Amazon EC2 Container Service Wishlist

I’ve spent a lot of time with Amazon’s EC2 Container Service lately. While the service works well for the basic use case of deploying Docker containers in a cluster, there’s quite a few missing features that would make life easier if Amazon implemented.

The lack of IAM instance profiles for containers is probably the biggest issue for us. Without them, we have to go back to embedding access keys inside the application which introduces the whole mess of securely handling secrets. The upside is that it’s forced us to look in to things like Vault which might provide a better long term solution anyway.
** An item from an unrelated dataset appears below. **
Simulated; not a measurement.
{"formula": "Lu3TaO7", "space_group": "C222_1", "property": "band gap", "method": {"name": "HSE06, without phonons or spin–orbit coupling, but for the values that name the coupling", "program": "dft"}, "notes": ["The change that spin–orbit coupling makes to the gap is from HSE06 made self-consistent with it.", "Coordinates of k are in the reciprocal axes of the conventional cell."], "structure": {"cell": {"a": 7.437, "b": 10.325, "c": 7.306}, "sites": [["Lu", "4a", 0.0393, 0, 0], ["Lu", "8c", 0.2321, 0.2675, 0.7595], ["Ta", "4a", 0.5028, 0, 0], ["O", "4b", 0, 0.1291, 0.25], ["O", "4b", 0, 0.5727, 0.25], ["O", "4b", 0, 0.8596, 0.25], ["O", "8c", 0.1794, 0.3698, 0.0477], ["O", "8c", 0.2075, 0.3763, 0.475]], "relaxed_in": "r²SCAN", "starting_structure": "a calculated one from the Materials Project"}, "values": {"band_gap_eV": 5.05, "gap_type": "indirect", "valence_top_at": "zone-boundary point k = (0, 1, 0)", "conduction_bottom_at": "Γ", "least_direct_gap_eV": 5.19, "least_direct_gap_at": "zone-boundary point k = (0, 1, 0)", "band_gap_with_spin_orbit_eV": 5.0, "least_direct_gap_with_spin_orbit_eV": 5.14}, "ground_state": {"method": "r²SCAN", "program": "dft", "energy_above_hull_meV_per_atom": 14, "band_gap_eV": 3.82, "band_gap_with_spin_orbit_eV": 3.69, "magnetic_order": "none"}, "notes_on_the_results": {"notes": ["The remaining notes are on the crystal's structure and ground state.", "Another structure of this formula, one built by analogy with a form of Er₃TaO₇, in space group P-1, lies 6 meV per atom below the crystal."], "on_the_method": {"known_error": "In our tests on 35 oxides of early transition metals to which it gave over 4 eV, HSE06's gap was always wider than the measured one, mostly an edge of absorption, by 1.0 eV on average."}}, "run_times": {"this_property": ["HSE06 single point with band energies, 2 runs (22 atoms, 3×3×3 k-mesh, bands at 2 k-points): 26 to 41 s each on 16 vCPUs.", "HSE06+SOC single point with band energies (22 atoms, 3×3×3 k-mesh, bands at 2 k-points): 4.8 min on 16 vCPUs (AMD EPYC).", "Together these used 94 vCPU-minutes."]}}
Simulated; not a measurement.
{"material": "amorphous Sn₆₈Ga₃₂ oxide", "family": "amorphous oxide semiconductors", "design": {"base": "Sn", "second": "Ga", "second_percent": 32, "third": null, "third_percent": 0, "fourth": null, "fourth_percent": 0}, "nominal_atomic_percent": {"Ga": 11.27, "O": 64.79, "Sn": 23.94}, "method": "One cell of this glass, which learned potentials quenched from the melt and DFT then relaxed. One cell's values scatter about the glass's. Springs kept the hot anions from pairing. So fast a quench leaves more disorder than a real glass has, and the composition may really crystallise or unmix. VASP then calculated the cells in r²SCAN+rVV10 at one k-point, without spin. A cell counts as relaxed if no force is over 0.15 eV/Å. A learned potential proposes how the ions follow a strain or a field, and directions in which it slides are pinned. That can leave one cell's modulus a fifth too high. The moduli are Voigt's averages, an upper bound. Neighbours are counted within 1.32 times the cation's usual distance to its three nearest anions, and their means are over the cations. The mean bond length averages each kind of bond's median. The formation energy is from the elements' crystals and molecules, whose runs had their own cutoff and k-meshes, with no correction. The electrons' responses are plain r²SCAN's. The spectrum is of independent electrons on a finer mesh, with the empty bands raised by HSE06's shift. Tauc's line is fitted where α is 30,000 to 200,000 per cm, and no gap is given where it ends well below the cells' lowest transitions. The index is at 633 nm, from ε∞ in a finite field, with that spectrum's dispersion.", "check_against_measurements": {"summary": "Against measurements on dense films and bulk glasses of oxides and oxynitrides, this method's mean error, and its root-mean-square error in a change, were: density 1% low and 5% (45 cases); Young's modulus 18% low and 21% (29 cases); index 1% high and 3% (34 cases); dielectric constant κ 3% low and 37% (76 cases); Tauc gap 13% low and 23% (31 cases, and 1 with no value). Over amorphous materials of all sorts, they were 1% high and 2% for 50 bond lengths, and 1% high and 13% for 53 coordination numbers. No formation energy or thermal conductivity was compared.", "properties": {"density": {"bar": "met", "least_change_taken_as_resolved": "12%"}, "Young's modulus": {"bar": "missed, with an error in a change of 21% (23% among films), against a bar of 11% and 64% for predicting no change", "least_change_taken_as_resolved": "26%"}, "refractive index": {"bar": "missed, with an error in a change of 4.1% among films, against a bar of 3.5% and 19% for predicting no change", "least_change_taken_as_resolved": "7%"}, "dielectric constant κ": {"bar": "missed, with an error in a change of 37% (45% among films), against a bar of 15% and 90% for predicting no change", "least_change_taken_as_resolved": "57%"}, "mean bond length": {"bar": "missed, with an error in a change of 2.7% among films, against a bar of 2% and 22% for predicting no change", "least_change_taken_as_resolved": "4%"}, "mean coordination number": {"bar": "missed, with an error in a change of 13% (15% among films), against a bar of 10% and 69% for predicting no change", "least_change_taken_as_resolved": "17%"}}}, "atoms_in_the_cell": {"Ga": 12, "O": 66, "Sn": 24}, "density_g_per_cm3": 6.284, "youngs_modulus_gpa": 138.506, "mean_coordination": 5.583, "mean_bond_length_angstrom": 2.025, "formation_energy_ev_per_atom": -1.799, "static_dielectric_constant": 13.141, "bulk_modulus_gpa": 130.298, "shear_modulus_gpa": 52.352, "hse06_gap_between_levels_at_gamma_ev": 2.318, "failures": [], "structure_from_the_learned_potential": {"cubic_cell_side_angstrom": 10.805, "positions_angstrom": {"Ga": [[0.725, 3.249, 4.17], [9.201, 5.626, 3.817], [1.075, 4.28, 8.495], [10.142, 7.63, 2.064], [4.488, 8.416, 10.727], [2.984, 2.143, 6.755], [2.784, 7.869, 4.858], [0.379, 5.968, 5.962], [5.232, 3.685, 7.582], [4.606, 1.302, 9.85], [7.993, 1.172, 9.303], [2.477, 6.512, 1.671]], "O": [[5.186, 0.591, 1.236], [9.03, 5.601, 10.457], [5.159, 8.422, 1.774], [3.002, 6.536, 3.386], [5.075, 9.583, 6.816], [3.699, 6.619, 0.298], [0.394, 10.567, 4.013], [9.446, 7.509, 3.8], [10.64, 4.759, 4.615], [10.615, 9.42, 1.713], [4.423, 2.05, 8.099], [7.958, 5.338, 8.125], [2.007, 4.697, 0.968], [10.248, 5.674, 2.14], [0.534, 2.433, 2.482], [6.978, 0.516, 6.104], [4.391, 3.866, 1.584], [2.443, 3.782, 3.531], [2.932, 4.973, 8.779], [1.64, 2.547, 8.052], [1.404, 2.125, 5.383], [1.655, 10.315, 9.175], [8.585, 1.014, 2.683], [5.502, 4.179, 9.476], [4.235, 6.851, 5.533], [6.97, 7.902, 6.539], [9.773, 1.044, 8.545], [6.311, 8.946, 10.32], [6.222, 5.741, 0.786], [0.666, 0.619, 0.462], [4.435, 7.826, 8.829], [3.179, 2.425, 10.641], [6.47, 7.711, 4.052], [6.552, 3.212, 6.324], [3.834, 3.77, 6.284], [7.98, 7.758, 8.986], [4.006, 1.517, 5.111], [2.999, 9.269, 0.858], [2.126, 5.538, 6.238], [8.154, 5.262, 5.413], [5.769, 10.61, 3.811], [2.499, 8.138, 6.974], [0.556, 5.972, 9.345], [3.174, 9.492, 4.084], [7.644, 5.6, 2.852], [0.966, 7.324, 0.993], [10.666, 10.074, 6.663], [10.278, 8.564, 9.874], [5.427, 4.941, 4.123], [4.351, 10.323, 9.415], [6.395, 1.566, 10.185], [7.776, 10.319, 8.354], [8.402, 8.077, 1.303], [10.455, 4.678, 7.303], [10.08, 7.241, 6.722], [2.812, 0.87, 2.667], [2.468, 0.272, 6.657], [0.279, 3.369, 10.051], [0.988, 7.541, 4.781], [8.575, 9.789, 5.092], [7.486, 3.333, 0.958], [8.065, 2.961, 8.771], [5.432, 5.585, 7.268], [9.238, 2.243, 5.899], [6.383, 2.439, 3.161], [8.481, 0.262, 0.15]], "Sn": [[6.243, 4.26, 2.322], [6.764, 7.28, 2.07], [7.422, 4.481, 10.015], [8.413, 9.144, 10.367], [10.433, 0.554, 2.278], [8.54, 3.801, 6.895], [7.068, 1.302, 1.392], [3.492, 4.98, 4.701], [1.08, 9.323, 0.096], [4.255, 10.145, 2.441], [6.567, 9.444, 5.227], [0.721, 1.385, 9.389], [3.878, 4.653, 10.558], [3.239, 9.765, 7.866], [2.609, 2.698, 1.799], [9.55, 6.604, 8.573], [6.287, 8.798, 8.274], [3.568, 6.468, 7.517], [10.295, 8.782, 5.226], [5.942, 1.746, 4.977], [6.366, 6.22, 5.537], [0.052, 5.078, 0.346], [9.049, 0.394, 6.638], [2.212, 0.437, 4.642]]}}, "structure_relaxed_by_dft": {"cubic_cell_side_angstrom": 10.781, "positions_angstrom": {"Ga": [[0.734, 3.24, 4.111], [9.145, 5.572, 3.751], [1.135, 4.297, 8.469], [10.032, 7.585, 2.056], [4.427, 8.642, 10.698], [3.036, 2.143, 6.779], [2.784, 7.862, 4.867], [0.372, 5.931, 5.929], [5.267, 3.676, 7.6], [4.571, 1.268, 9.921], [8.06, 1.091, 9.287], [2.424, 6.589, 1.7]], "O": [[5.127, 0.627, 1.192], [9.032, 5.548, 10.423], [5.134, 8.551, 1.77], [3.036, 6.547, 3.381], [5.073, 9.555, 6.82], [3.559, 6.893, 0.268], [0.393, 10.547, 3.99], [9.372, 7.46, 3.801], [10.594, 4.728, 4.582], [10.483, 9.372, 1.73], [4.442, 2.052, 8.155], [8.005, 5.269, 8.058], [2.092, 4.765, 0.935], [10.215, 5.624, 2.121], [0.508, 2.437, 2.424], [6.998, 0.524, 6.142], [4.403, 3.67, 1.338], [2.458, 3.786, 3.461], [3.036, 5.005, 8.849], [1.678, 2.578, 8.023], [1.423, 2.171, 5.377], [1.641, 10.219, 9.168], [8.519, 1.063, 2.687], [5.595, 4.238, 9.468], [4.239, 6.819, 5.528], [7.004, 7.879, 6.513], [9.885, 0.992, 8.58], [6.291, 8.993, 10.283], [5.879, 5.784, 0.919], [0.524, 0.555, 0.468], [4.469, 7.776, 8.793], [2.848, 1.966, 10.598], [6.407, 7.71, 4.065], [6.577, 3.209, 6.305], [3.871, 3.779, 6.289], [7.894, 7.631, 9.022], [4.029, 1.493, 5.163], [2.892, 9.352, 0.959], [2.122, 5.497, 6.255], [8.12, 5.215, 5.337], [5.778, 10.614, 3.803], [2.491, 8.095, 6.944], [0.592, 5.992, 9.285], [3.168, 9.505, 4.139], [7.579, 5.594, 2.757], [0.89, 7.303, 0.98], [10.709, 9.996, 6.626], [10.209, 8.492, 9.841], [5.389, 4.92, 4.082], [4.287, 10.254, 9.447], [6.414, 1.562, 10.125], [7.839, 10.217, 8.336], [8.293, 7.994, 1.288], [10.468, 4.637, 7.265], [10.032, 7.211, 6.687], [2.821, 0.955, 2.736], [2.452, 0.285, 6.687], [0.316, 3.392, 10.052], [0.985, 7.488, 4.737], [8.577, 9.784, 5.062], [7.467, 3.359, 0.938], [8.127, 2.85, 8.653], [5.472, 5.582, 7.26], [9.287, 2.194, 5.827], [6.315, 2.426, 3.131], [8.445, 0.215, 0.192]], "Sn": [[6.171, 4.23, 2.301], [6.632, 7.301, 2.105], [7.551, 4.32, 9.888], [8.362, 9.083, 10.35], [10.354, 0.547, 2.285], [8.592, 3.766, 6.796], [7.029, 1.308, 1.362], [3.469, 4.95, 4.696], [1.009, 9.305, 0.118], [4.195, 10.211, 2.482], [6.576, 9.45, 5.235], [0.901, 1.417, 9.459], [4.127, 5.034, 10.598], [3.216, 9.713, 7.85], [2.564, 2.704, 1.691], [9.537, 6.605, 8.55], [6.292, 8.714, 8.247], [3.592, 6.437, 7.497], [10.265, 8.729, 5.189], [5.959, 1.739, 4.982], [6.357, 6.198, 5.522], [0.118, 5.111, 0.327], [9.123, 0.381, 6.658], [2.183, 0.464, 4.673]]}}, "run_times": ["melt and quench on the learned potential PET-MAD-S 1.6 (with VASP's single points, to correct its pressure), 6 runs (97 to 102 atoms): 3,237 to 4,097 s each on 16 vCPUs (AMD EPYC).", "r²SCAN+rVV10 relaxation in VASP, 6 runs (97 to 102 atoms): 1,237 to 4,715 s each on 16 vCPUs (AMD EPYC, Intel Xeon).", "r²SCAN response to a field in VASP, 4 runs (97 to 102 atoms): 2,264 to 3,723 s each on 16 vCPUs (AMD EPYC).", "r²SCAN+rVV10 force constants in VASP, 4 runs (97 to 102 atoms): 1,246 to 2,100 s each on 16 vCPUs (AMD EPYC, Intel Xeon).", "r²SCAN+rVV10 elastic constants in VASP, 6 runs (97 to 102 atoms): 2,483 to 2,998 s each on 16 vCPUs (AMD EPYC, Intel Xeon).", "HSE06 levels in VASP, 4 runs (97 to 102 atoms): 252 to 539 s each on 16 vCPUs (AMD EPYC, Intel Xeon).", "r²SCAN optical spectrum in VASP, 4 runs (97 to 102 atoms): 1,277 to 2,325 s each on 16 vCPUs (AMD EPYC, Intel Xeon)."]}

The other big sticking point is the complete lack of any autoscaling support, either for container instances or for service task counts. Ideally you’d have the ability to have the container instances scale up if tasks can’t be placed due to a lack of resources. Services should also be able to scale up based on their usage of their resource allocations. To be fair you can sort of cobble together something with CloudWatch metrics, SNS, and a Lambda function but this is the sort of feature you’d expect to be built-in from the start.

We’ve also had to build a fairly elaborate set of tools on top of ECS to allow us to do pre-release testing of service deployments. I know that ECS supports seamless releases, but sometimes you want to just check the deployed service is working before you cut the ELB listeners over to the new instances. More control over the release process would help a lot here.

It would also be nice to have more control over placement of tasks in services. To allow, for example, to say ‘this task needs to be on machines in this AZ’, or ‘this task needs to be on machines with lots of IO’. You can probably work around this a bit by creating different clusters for different placements, but that gets very expensive fast and kind of defeats the purpose of a general cluster scheduler.

When things go wrong in ECS it’s also quite hard to get visibility of the logs. There’s many moving parts (ECS Agent, Docker itself, the service) required to get an ECS service up and it can be very hard to tell which bit is having problems.

There’s also a bunch of nice to have features I’d like to see like:

  • integration of EBS volumes as Docker volumes
  • any sort of tagging support of services or tasks
  • periodic execution of tasks (e.g. cron style). The infrastructure is all there, it just needs the timer part

Here’s hoping that Amazon adds these features soon. AWS re:Invent is coming soon, maybe we’ll see something there?